*Work item:* Transcribe, without alteration, the line that includes "CuIn2PSe2; I-4m2, no." and each line after it until the records end, omitting all that precede it.

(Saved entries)
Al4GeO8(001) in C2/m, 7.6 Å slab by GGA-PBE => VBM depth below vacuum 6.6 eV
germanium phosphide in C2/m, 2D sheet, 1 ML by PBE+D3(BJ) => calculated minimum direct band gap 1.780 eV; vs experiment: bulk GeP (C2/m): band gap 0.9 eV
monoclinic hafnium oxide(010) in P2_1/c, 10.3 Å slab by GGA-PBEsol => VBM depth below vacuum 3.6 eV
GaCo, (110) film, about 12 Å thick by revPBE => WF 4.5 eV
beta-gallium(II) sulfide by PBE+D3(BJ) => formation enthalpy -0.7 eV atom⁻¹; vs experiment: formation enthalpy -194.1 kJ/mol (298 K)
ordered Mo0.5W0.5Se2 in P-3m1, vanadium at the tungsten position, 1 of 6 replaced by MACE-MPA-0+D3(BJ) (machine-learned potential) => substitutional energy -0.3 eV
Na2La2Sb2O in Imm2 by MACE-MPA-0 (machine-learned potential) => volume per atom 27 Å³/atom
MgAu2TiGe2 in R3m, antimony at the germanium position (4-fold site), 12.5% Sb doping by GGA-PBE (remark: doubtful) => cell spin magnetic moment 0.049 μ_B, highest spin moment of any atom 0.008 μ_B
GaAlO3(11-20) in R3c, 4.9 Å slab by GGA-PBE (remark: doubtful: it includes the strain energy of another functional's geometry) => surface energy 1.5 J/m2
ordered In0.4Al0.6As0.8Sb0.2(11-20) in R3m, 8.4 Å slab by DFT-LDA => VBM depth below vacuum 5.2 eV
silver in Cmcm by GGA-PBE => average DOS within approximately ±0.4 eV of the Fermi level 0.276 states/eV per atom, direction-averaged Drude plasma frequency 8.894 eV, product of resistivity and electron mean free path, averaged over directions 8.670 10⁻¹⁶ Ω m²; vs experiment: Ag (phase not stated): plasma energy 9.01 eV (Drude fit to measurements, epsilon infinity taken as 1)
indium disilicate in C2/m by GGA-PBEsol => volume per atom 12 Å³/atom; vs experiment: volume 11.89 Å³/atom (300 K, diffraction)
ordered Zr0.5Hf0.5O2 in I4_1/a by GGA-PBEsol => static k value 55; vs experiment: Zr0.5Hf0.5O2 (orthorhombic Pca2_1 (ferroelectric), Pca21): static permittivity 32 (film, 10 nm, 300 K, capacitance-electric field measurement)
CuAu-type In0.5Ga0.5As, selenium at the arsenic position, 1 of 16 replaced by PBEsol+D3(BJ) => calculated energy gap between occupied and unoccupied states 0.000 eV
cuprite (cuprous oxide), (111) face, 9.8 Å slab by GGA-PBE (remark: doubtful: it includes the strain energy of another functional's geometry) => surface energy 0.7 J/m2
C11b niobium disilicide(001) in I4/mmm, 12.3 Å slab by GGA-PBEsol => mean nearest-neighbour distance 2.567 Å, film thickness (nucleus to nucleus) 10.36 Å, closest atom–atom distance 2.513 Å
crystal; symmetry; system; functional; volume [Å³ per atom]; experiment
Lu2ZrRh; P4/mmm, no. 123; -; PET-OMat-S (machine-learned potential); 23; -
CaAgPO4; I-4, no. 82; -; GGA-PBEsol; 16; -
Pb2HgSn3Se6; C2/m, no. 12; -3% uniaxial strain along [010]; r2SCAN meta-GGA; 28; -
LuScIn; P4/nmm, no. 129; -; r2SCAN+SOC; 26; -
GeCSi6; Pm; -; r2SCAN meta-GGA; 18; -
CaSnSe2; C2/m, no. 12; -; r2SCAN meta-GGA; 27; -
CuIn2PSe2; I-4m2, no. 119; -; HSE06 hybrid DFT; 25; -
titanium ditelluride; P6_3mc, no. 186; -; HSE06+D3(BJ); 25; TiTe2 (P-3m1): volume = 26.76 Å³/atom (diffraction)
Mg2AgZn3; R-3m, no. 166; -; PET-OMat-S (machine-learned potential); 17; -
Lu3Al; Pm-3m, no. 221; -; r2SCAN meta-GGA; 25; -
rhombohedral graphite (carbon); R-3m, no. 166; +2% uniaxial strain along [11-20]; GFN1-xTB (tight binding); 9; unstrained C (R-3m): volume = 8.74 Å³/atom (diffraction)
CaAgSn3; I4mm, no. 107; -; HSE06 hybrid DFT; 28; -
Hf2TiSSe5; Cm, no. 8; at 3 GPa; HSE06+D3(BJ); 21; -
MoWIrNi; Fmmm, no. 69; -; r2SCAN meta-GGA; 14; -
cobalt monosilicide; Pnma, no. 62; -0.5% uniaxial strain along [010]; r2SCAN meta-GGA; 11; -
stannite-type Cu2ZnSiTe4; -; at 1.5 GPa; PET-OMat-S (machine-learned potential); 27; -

*Answer to the exercise:*
CuIn2PSe2; I-4m2, no. 119; -; HSE06 hybrid DFT; 25; -
titanium ditelluride; P6_3mc, no. 186; -; HSE06+D3(BJ); 25; TiTe2 (P-3m1): volume = 26.76 Å³/atom (diffraction)
Mg2AgZn3; R-3m, no. 166; -; PET-OMat-S (machine-learned potential); 17; -
Lu3Al; Pm-3m, no. 221; -; r2SCAN meta-GGA; 25; -
rhombohedral graphite (carbon); R-3m, no. 166; +2% uniaxial strain along [11-20]; GFN1-xTB (tight binding); 9; unstrained C (R-3m): volume = 8.74 Å³/atom (diffraction)
CaAgSn3; I4mm, no. 107; -; HSE06 hybrid DFT; 28; -
Hf2TiSSe5; Cm, no. 8; at 3 GPa; HSE06+D3(BJ); 21; -
MoWIrNi; Fmmm, no. 69; -; r2SCAN meta-GGA; 14; -
cobalt monosilicide; Pnma, no. 62; -0.5% uniaxial strain along [010]; r2SCAN meta-GGA; 11; -
stannite-type Cu2ZnSiTe4; -; at 1.5 GPa; PET-OMat-S (machine-learned potential); 27; -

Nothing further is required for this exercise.